When I first read this, my immediate thought was: “Okay, but would I trust that? Would I hit merge?”
The Trust Paradox We’re All Living
Here’s what the data tells us: developers now use AI in roughly 60% of their daily work. That’s massive adoption. But here’s the kicker—we can only fully delegate 0-20% of tasks.
Think about that gap. We’re using AI constantly, but we’re not trusting it to work unsupervised for most things.
In my design systems work, I see this play out constantly:
-
Component generation? Agent crushes it.
Give it a design spec, it creates React components with proper TypeScript types, follows our naming conventions, even adds basic tests. -
Accessibility decisions?
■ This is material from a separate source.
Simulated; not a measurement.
{"formula": "Pt12AgIn3", "space_group": "P4/mmm", "property": "optical response and colour of a metal", "method": {"name": "r²SCAN", "program": "dft", "known_error": "In our tests on 21 metals, its reflectance near 633 nm missed the measured one by 4 percentage points in the median, but by 19 to 28 in copper, TiN and AuAl₂, and in an earlier test by 38 in VN."}, "notes": ["The spectrum is that of independent particles, without local fields or spin–orbit coupling. The free electrons' damping isn't calculated, but taken as 0.1 eV. The transitions between bands are smeared by 0.1 eV, and their lifetimes, which would smooth peaks and dips, are left out.", "A reflectance is a flat surface's at normal incidence, and the colour is that of its mirror reflection in daylight. They and ε are means over polarisations. The film is free-standing and has that mean ε, and the sunlight is AM1.5G. The sphere is far smaller than the wavelength, and a value for a range is a mean over photon energy.", "The lowest plasmon is taken as the first energy at which ε₁ rises through zero with an ε₂ under 2, or under 5 if that zero is sharp. The strongest peak of energy loss can lie far higher. Over 8 eV ε₁ often grazes zero, so the plasmon can be many eV wide, and another zero could have counted. Its energy hasn't been tested against measurement."], "values": {"unscreened_plasma_energy_of_free_electrons_eV": 4.13, "least_unscreened_plasma_energy_over_polarisations_eV": 3.56, "polarisation_of_plasmon_and_onset": "across c", "lowest_plasmon_eV": 22.97, "interband_onset_eV": null, "reflectance_percent": {"450 nm": 59, "550 nm": 66, "633 nm": 66, "650 nm": 65}, "permittivity_at_633_nm": {"ε1": -9.1, "ε2": 30}, "interband_ε2": {"0.5 eV": 107, "0.75 eV": 68, "1 eV": 44, "1.25 eV": 34, "1.5 eV": 33, "2 eV": 29, "3 eV": 13, "5 eV": 5.8}, "plasmonic_quality_−ε1/ε2_at_633_nm": 0.3, "colour_CIELAB": {"L*": 85, "a*": -1, "b*": 6, "C*": 6}, "sunlight_absorbed_by_an_opaque_piece_percent": 33, "daylight_through_a_10_nm_film_percent": 18, "width_of_hyperbolic_range_eV": 0.0, "absorption_of_a_small_sphere_in_water_um2_per_um3": {"400 to 700 nm": 14, "700 to 1350 nm": 4.0}, "mean_interband_ε2_from_800_to_2500_nm": 52}, "structure": {"cell": {"a": 4.013, "c": 15.941}, "sites": [["Pt", "1a", 0, 0, 0], ["Pt", "1b", 0, 0, 0.5], ["Pt", "2g", 0, 0, 0.2487], ["Pt", "4i", 0, 0.5, 0.1238], ["Pt", "4i", 0, 0.5, 0.374], ["Ag", "1c", 0.5, 0.5, 0], ["In", "1d", 0.5, 0.5, 0.5], ["In", "2h", 0.5, 0.5, 0.248]], "relaxed_in": "r²SCAN", "starting_structure": "a calculated one from the Alexandria database"}, "ground_state": {"method": "r²SCAN", "program": "dft", "energy_above_hull_meV_per_atom": 22, "magnetic_order": "none"}, "notes_on_the_results": {"notes": ["The free electrons' plasma energy is 4.13 eV (4.4 across c and 3.6 along c). The plasmon is given for light polarised across c, where the crystal conducts best. That polarisation's ε₁ first rises through zero at 5.18 eV, but with an ε₂ of 5.8 that is too damped to count as a plasmon. The lowest zero that is sharp, or has little loss, is the plasmon at 22.97 eV.", "For light polarised across c, the ε₂ of the transitions between bands is already over 1 at 0.3 eV, the lowest energy that is looked at, so no onset is given. A clear window, in which it stays under 1 just above the plasmon, is looked for only where the plasmon lies under 5 eV.", "The absorption of a small sphere of it in water has no strong, clear peak between 0.5 and 5 eV, but rises to 71 μm² per μm³ by 5 eV. The sphere's plasmon needs ε₁ near −3.5 and a small ε₂."]}, "run_times": {"this_property": ["r²SCAN single point with independent-particle optics (16 atoms, 256 k-points, 128-point k-mesh for the optics, 277 bands, k·p interpolation between the k-points): 4.6 min on 4 vCPUs (AMD EPYC)."]}}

0.94769], [6.184572, 8.251048, 1.814948], [6.183757, 5.537733, 2.762451], [4.149194, 7.314655, 3.785564], [4.154428, 4.590647, 4.432215], [6.15832, 6.469285, 15.33748], [0.006682, 8.292372, 14.036799], [4.112908, 5.525959, 13.426534], [6.166133, 7.30715, 12.406245], [6.166668, 4.610691, 11.437858], [4.117393, 6.425484, 10.568307], [6.167974, 8.239771, 9.677777], [6.168798, 5.540165, 8.729119], [-0.005247, 7.313079, 7.707252], [4.142968, 4.589762, 7.063112], [6.174743, 6.378303, 5.749528], [-0.003848, 8.230637, 16.651599], [2.048251, 0.877659, 17.249747], [-0.00414, 2.659514, 18.285482], [-0.005307, -0.04397, 19.249556], [2.045478, 1.768909, 20.103569], [2.045952, -0.985339, 21.03023], [6.185317, 1.854564, 0.950687], [0.045444, 3.665744, 1.820735], [0.025524, 0.940466, 2.75394], [6.182513, 2.746724, 3.755696], [6.18041, -0.013267, 4.429266], [0.00316, 1.882435, 15.340709], [2.061213, 3.703682, 14.032814], [6.164533, 0.938697, 13.424415], [0.010646, 2.717825, 12.405674], [0.011092, 0.026234, 11.442594], [6.167416, 1.842789, 10.564614], [0.027707, 3.6539, 9.675044], [0.011792, 0.941765, 8.734835], [2.065923, 2.761889, 7.655417], [6.168478, -0.019031, 7.063671], [-0.116156, 1.821018, 5.752571], [2.048758, 3.639696, 16.649822], [4.101623, 5.465827, 17.249017], [2.0486, 7.246835, 18.278672], [2.048104, 4.543813, 19.247514], [4.099551, 6.358078, 20.100393], [4.098923, 3.600694, 21.039621], [0.02514, 6.435665, 0.948367], [2.079092, 8.232477, 1.802419], [2.078129, 5.546643, 2.796849], [0.005556, 7.317498, 3.788931], [0.001315, 4.592257, 4.432581], [2.055892, 6.470198, 15.339855], [4.114605, 8.29233, 14.036082], [0.006511, 5.525715,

Nope.
Still need human judgment for ARIA labels, keyboard navigation patterns, focus management. The agent makes reasonable guesses, but “reasonable” isn’t good enough when you’re building for inclusive access.
The agents are incredible at execution. But the judgment calls? That’s still us.
Are We Building Trust or Just Better Debugging?
Here’s my honest question: After six months of using agentic tools daily, I’m not sure if I trust the AI more… or if I’ve just gotten better at reviewing and debugging AI-generated code.
Those are not the same thing.
Trust means I can look away. Debugging means I’m still in the loop, just in a different phase. Maybe that’s fine! Maybe that’s exactly where we should be. But let’s be clear about what we’re actually doing.
When I let an agent run for an hour on a component library refactor, I’m not trusting it the way I’d trust a senior engineer. I’m trusting that:
- It won’t break anything critical (tests + CI will catch that)
- The blast radius is contained (it’s working in a feature branch)
- I can review and course-correct after
That’s not the same as “I trust this will be production-ready when I get back from lunch.”
The Changing Nature of Our Work
What I am seeing change is where I spend my time:
- Less time writing boilerplate and repetitive code

- More time reviewing architectural decisions

- Less time debugging syntax errors

- More time validating accessibility, performance, edge cases

The craft is shifting. I’m becoming more of an architect and critic than a builder. And honestly? For design systems work, that’s probably the right direction. My value isn’t typing React code—it’s knowing which components should exist and how they should behave across contexts.
But I’m curious: Are we ready for this shift? Or are we pretending to trust AI while secretly just becoming really good debuggers of autonomous systems?
What’s your experience been? Where do you draw the line between delegation and supervision?
Related: We’re also seeing agents complete 20+ actions autonomously before requiring human input—literally double what was possible six months ago. The capabilities are accelerating faster than our frameworks for using them.